I thought I was going to spend some time on Friday analyzing tweets from Cameroon. Instead, starting that process led me down a rabbit hold that has, I hope, culminated in me realizing I should have used Python’s
simplejson library this whole time.
A script of mine used a
try-except sequence to enclose the section of code which reads files of tweets line by line. I did not specify which exceptions to handle, so my code barreled along, a train obliterating all obstacles. Soon, I noticed that I did not have tweets starting on 03.01.2017 from Cameroon. The simple answer is that
try-except is too powerful, and I had to modify my code to properly handle quirks in the underlying data.
I discovered, however, that the
json library that is Python’s default does not create a
JSONDecodeError when it cannot parse a string with
json.loads. Instead, it uses
ValueError. The problem is that many kinds of errors are labelled as
ValueError, so seeing a
ValueError does not help you fix the underlying code.
The answer, as comments at these SO threads mention, is to use a different library to load json files.
simplejson looked good. Though Python’s
json library is built on
simplejson is updated more frequently than Python is, so it has more features.

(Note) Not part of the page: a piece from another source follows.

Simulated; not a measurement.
{"formula": "Y2IrAuAl4", "space_group": "Amm2", "property": "orbital make-up of the electronic states", "method": {"name": "r²SCAN, with Löwdin's projections of the states", "program": "our DFT code", "known_error": "In our tests on 61 crystals, our DFT code and VASP agreed within 0.05 eV on a centre and 1 point on a share nine times in ten, but another choice of orbitals often changes a share by 10 to 60% of itself, and typically moves a centre by 0.1 eV, or by 0.3 for an early metal's d and 0.7 for a metal's p."}, "notes": ["Our DFT code projects the states on free atoms' orbitals, made orthogonal by Löwdin's method, and our own script averages over energy, so counts and shares are approximate.", "A shell's centre is the mean energy of the middle 80% of its filled states, over all its element's atoms, and its marks are the means around their 10% and 90% points. Its count includes its share of the bonds, so a formally empty shell has one too.", "Energies are from the Fermi level, and states are counted down to −12 eV, or −17 for Y 4d and Al 3p. A shell may have gaps between its marks, so its centre is a mean and needn't be a level. Weight in a distant band can pull a mark far out, and the centre too.", "Densities of states are of both spins, and are converged to about 5%, except beside narrow peaks and in dips. Those at the Fermi level are averaged over about 0.1 eV, so beside a steep edge they take in its tail.", "The rest of the states lies in shells that aren't named, such as most elements' outer s, or in no orbital, as between the atoms. Most metals' empty p shells aren't projected on, so their neighbours' counts and shares take in part of that weight.", "The d shell of Y is wide enough to take in part of the neighbours' states, so its weight in the filled states and at the Fermi level can be too high.", "These states are calculated without spin–orbit coupling, which would split Au 5d and Ir 5d."], "structure": {"cell": {"a": 6.982, "b": 4.246, "c": 10.37}, "sites": [["Y", "2a", 0, 0, 0], ["Y", "2b", 0.5, 0, 0.1392], ["Ir", "2a", 0, 0, 0.2801], ["Au", "2b", 0.5, 0, 0.8561], ["Al", "4c", 0.1891, 0, 0.7161], ["Al", "4c", 0.2983, 0, 0.4213]], "relaxed_in": "r²SCAN", "starting_structure": "a calculated one from the Open Quantum Materials Database"}, "values": {"filled_shells": {"Y 4d": {"electrons_per_atom": 2.1, "centre_eV": -2.38, "lower_mark_eV": -6.3, "upper_mark_eV": -0.3}, "Ir 5d": {"electrons_per_atom": 8.2, "centre_eV": -2.92, "lower_mark_eV": -4.5, "upper_mark_eV": -1.3}, "Au 5d": {"electrons_per_atom": 9.5, "centre_eV": -5.95, "lower_mark_eV": -6.8, "upper_mark_eV": -4.5}, "Al 3p": {"electrons_per_atom": 2.3, "centre_eV": -3.06, "lower_mark_eV": -6.9, "upper_mark_eV": -0.6}}, "states_at_the_fermi_level_per_eV_per_atom": 0.35, "mean_states_per_eV_per_atom_in_ranges_from_the_fermi_level": {"−1.5 to 0 eV": 0.55, "−0.3 to 0 eV": 0.47, "0 to 0.3 eV": 0.28, "0 to 1.5 eV": 0.34}, "shares_at_the_fermi_level_percent": {"Y 4d": 40, "Al 3p": 35, "Ir 5d": 11, "Au 5d": 2, "the rest": 12}, "states_at_the_fermi_level_per_eV_per_atom_of_its_element": {"Y 4d": 0.56, "Ir 5d": 0.31, "Au 5d": 0.055, "Al 3p": 0.24}}, "ground_state": {"method": "r²SCAN", "program": "our DFT code", "energy_above_hull_meV_per_atom": 50, "magnetic_order": "none"}, "notes_on_the_results": {"notes": ["Within 1.5 eV of the Fermi level the density of states, per eV and atom and averaged over about 0.1 eV, is highest (0.83) at the upper end of that range. Within 1.5 eV of the Fermi level it is lowest (0.21) at +0.60 eV."]}, "run_times": {"this_property": ["Our DFT code, r²SCAN single point with density of states (8 atoms, 405 k-points, 2,890-point k-mesh for the density of states): 34 s on 16 vCPUs (AMD EPYC)."]}}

One of those features is the ability to handle a
JSONDecodeError. Once I realized that, installed
simplejson, actually installed
ipython in my virtual environment, and remembered to write
except simplejson.JSONDecodeError: instead of just
except JSONDecodeError:, everything has worked like a charm!
Now let’s just hope that, and the other conditions I accounted for, are the only problems I run into.